As I pointed out from our first discussions of implementing this statute, calling this person an "expert" creates unnecessary confusion. I recognize that the staff has tried to play with the wording and tried all sorts of permutations and combinations. Luckily, for the benefit of taxpayers and generations of corporate and securities lawyers to come, you did not succumb to current corporate fashion and did not hire a multi-million-dollar corporate-naming consultant to convene focus groups on made-up names like "DIREXFIN" (director with expertise in finance) or funky, out-of-the-blue names like "Wednesday" or "Walrus" that Alan Beller has jokingly referred to.
My preference from the beginning would have been to ditch the term "expert" with its connotations and use a term like "financial specialist" or "financial reporting designee." But this change should have been made at the drafting stage of the statute. Regardless of what we call this person in our rule, people can still trace it back to the statute, of course. My hope is that today's discussion and the rule's safe harbor will defuse this unfortunate appellation.
Again, what is in a name? This unfortunate labeling leads to my second concern. We live in a litigious society and there is every sign that litigants are going to seize upon this term and attach great significance to it. I hope they do not. Your solution of a safe harbor in the rule is certainly very helpful in this regard, but we have no control or jurisdiction over State courts or juries that might run with this title and go places we don't want them to go. A noted plaintiff's attorney has recently stated publicly that audit committee members are "significantly more exposed to liability than in the past." That is a good warning shot across the bow.

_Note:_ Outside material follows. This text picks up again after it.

DFT results

[PBEsol] RhPt5 (space group P4/mmm): c33 = 377.9 GPa, c44 = 93.96 GPa, VRH Poisson's ratio = 0.366, polycrystalline longitudinal elastic wave velocity v_l = 4.473 km s⁻¹, transverse wave speed c_T in a polycrystalline solid = 2.056 km s⁻¹, elastic Debye temperature θ_D = 281.0 K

I am reminded of a wonderful cartoon by my favorite cartoonist - a FAR SIDE drawing by Gary Larson. It shows two well-antlered deer talking to each other. One says to the other, "Bummer of a birthmark, Hal." The deer he is addressing has a bull's-eye on his chest.

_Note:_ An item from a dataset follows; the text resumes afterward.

Calculated properties

Compound; Space group; Functional; Average lattice thermal conductivity at room temperature [W/(m·K)]; Orientation-averaged phonon thermal conductivity at room temperature for isotopically pure material [W/(m·K)]; measured
cubic BN; F-43m, no. 216; PET-OMat-S (machine-learned potential); 739.3; 1536; thermal conductivity 748 W/(m K) (cubic, 300 K)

Every member of the board will look at the newly titled audit committee member and say, "Bummer of a title." The title alone attracts undue attention, especially when the person is agreeing to be singled out in the company's proxy statement, and the title inherently creates the bull's-eye. Is this person now a sitting duck? How will insurance companies price this designation in the O&D context? Will companies have to pay this expert more than other directors? Might we one day see instances where greater payment for such a person will raise questions about his independence as a director? That would be ironic symmetry to our efforts.

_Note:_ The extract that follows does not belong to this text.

Computed values

CdZnTe<sub>2</sub> (space group #156), ε<sub>biax</sub> = +1% in the (0001) plane; BLYP (remark: without LO-TO splitting); highest zone-center phonon frequency 149 cm⁻¹
ZB InP; DFT (PBE) (remark: without LO-TO splitting); highest zone-center phonon frequency 283 cm⁻¹ [experimental value: highest zone-centre phonon = 304 cm⁻¹ (at room temperature, by Raman scattering, on a single crystal)]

Last, the statute and our rule do not take into account basic human nature. Would you want to be the designated "expert" on an audit committee? Despite any attempt we make in the safe harbor to shelter or protect this expert from greater responsibility than the other members of the audit committee, that cannot be guaranteed. Basic human nature will lead many people to decline this designation. In that case, we fall back on the marketplace. I have talked to many companies that are already talking about just saying "no" - they do not have one of these experts and don't intend to designate one, but the board has taken steps to arrange for such expertise to be available through a consulting relationship or other second opinion in cases of technical, complicated accounting questions. That might be a rational and reasonable response and is really no different from a board that has no lawyer on it and takes steps to get separate legal advice. The marketplace can then decide in pricing the company's stock whether this is sufficient.